Always have the community in mind when performing an action on the site. This holds for virtually everything. In this case, I would agree that closing the question is completely fine, specifying a condition that an updated distribution fixed the problem.
For most things on this site, including performing actions on posts that you don't yet have the privilege of doing, you can always flag a post for moderator attention and explain your situation.
From the Site Moderators Help Centre:
The most common moderator task is to follow up on flagged posts. Every post contains a small flag link, which anyone with 15 reputation can use. Posts can be flagged as spam, offensive, or just general “needs moderator attention” with an explanatory comment or link. Once flagged, a post increments a flag count that shows up in the topbar for every moderator.

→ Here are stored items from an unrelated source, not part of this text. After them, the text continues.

Computed values

crystal & space group & case & functional & volume [Å³/atom] \\
\hline
WNi7 & P-6m2 & uniaxial strain ε = +3% along [1-100] & PET-OMat-S (machine-learned potential) & 11.5 \\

Computed values

crystal & symmetry & theory & remark & result \\
\hline
Mg2Pd3Zn2 & Cmmm & r2SCAN meta-GGA & - & average Bader charge of Mg 1.58 e; average Bader charge of Pd -1.22 e; average Bader charge of Zn 0.25 e \\
Mg7Ga2Al2 & C2/m & r2SCAN meta-GGA & - & absolute value of the nuclear quadrupole coupling constant of aluminum 4.40 MHz; frequency of the uppermost Al NQR line 1.29 MHz \\
Cs3CrBr6 & P21/c & r2SCAN+U+rVV10 & - & magnetization M 0.00 μB per atom \\
CrPd$_{14}$In & P4/mmm & r2SCAN meta-GGA & - & absolute value of the nuclear quadrupole coupling constant of indium 11.5 MHz; frequency of the uppermost In NQR line 1.91 MHz \\
ScVB$_{4}$ & P6/mmm & r2SCAN meta-GGA & - & perceptual lightness L* 80; CIE 1976 a* coordinate -1; b* 7; chroma C* 7 \\
C$_{13}$H$_{17}$N$_{3}$O & Cc & HSE06 hybrid DFT & - & theoretical bandgap energy 5.77 eV \\
Ba$_{2}$ScZrO$_{6}$ & Fm$\bar{3}$m & r2SCAN meta-GGA & metallic, and in good metals electrons carry most of the heat & bulk/shear modulus ratio 1.80; longitudinal speed of sound 6.59 km/s; shear sound velocity 3.72 km/s; average acoustic velocity 4.14 km/s; Debye temperature (Θ$_{D}$) 502 K; κ$_{ph}$,min 1.3 W/mK \\
Tl$_{2}$NpW$_{3}$O$_{12}$ & R$\bar{3}$m & r2SCAN meta-GGA & - & ab-plane effective electron mass 1.4 m_e; effective electron mass in the c direction 0.80 m_e \\
Y$_{4}$SbAs$_{2}$Te & P2/m & r2SCAN+rVV10 & - & shear modulus 49.7 GPa; Young modulus 122 GPa; Poisson's coefficient ν 0.23; ρ 5.86 g/cc; K 75.5 GPa; universal anisotropy 0.83 \\
CuPdSe & C2/m & r2SCAN meta-GGA & - & Cu 3d PDOS at E$_{F}$ (states/eV/Cu atom) 0.18; Pd 4d PDOS at E$_{F}$ (states/eV/Pd atom) 0.59; Se 4p PDOS at E$_{F}$ (states/eV/Se atom) 0.61 \\
Li$_{3}$Pu$_{3}$SnS$_{8}$ & R$\bar{3}$m & r2SCAN meta-GGA & - & mean Li Bader volume 4.0 Å³; mean Pu Bader volume 20.4 Å³; mean Sn Bader volume 14.9 Å³; mean S Bader volume 30.9 Å³ \\
Zr4CoRu3 & P4/mmm & r2SCAN meta-GGA & - & ρλ along the worst axis 24.8 ×10⁻¹⁶ Ω m²; transport spin polarization P$_{t}$ 12 % \\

If you see anything in the system that is evil, weird, or in any way exceptional and deserving of moderator attention for any reason...flag it! That’s the primary job of a moderator: to look at every flagged post, and take action if necessary.
Moderators also have some special abilities necessary to handle those rare exceptional conditions:
Moderator votes are binding. Any place we have voting — close, open, delete, undelete, offensive, migration, etc — that vote will reach the threshold and take effect immediately if a single moderator casts a vote.
Moderators can lock posts. Locked posts cannot be voted on or changed in any way.
Moderators can protect questions. Protected questions only allow answers by users with more than 10 reputation.
Moderators can see more data in the system, including vote statistics (but not ‘who voted for this post’) and user profile information.
Moderators can place users in timed suspension, and delete users if necessary.
Moderators can perform large-scale maintenance actions such as merging questions and tags, tag synonym approvals, and so forth.
A lot of the moderation work is mundane: deleting obvious spam, closing blatantly off-topic questions, and culling some of the worst-rated posts on the site. The ideal moderator does as little as possible, but those little actions may be powerful, visible, and highly concentrated.
If you have questions about the reasoning behind a moderator's actions, bring them up for discussion on meta. Remember to be constructive and polite; moderators have the best interest of the site in mind, but they may occasionally make mistakes or have to deal with controversial issues on which not everyone agrees.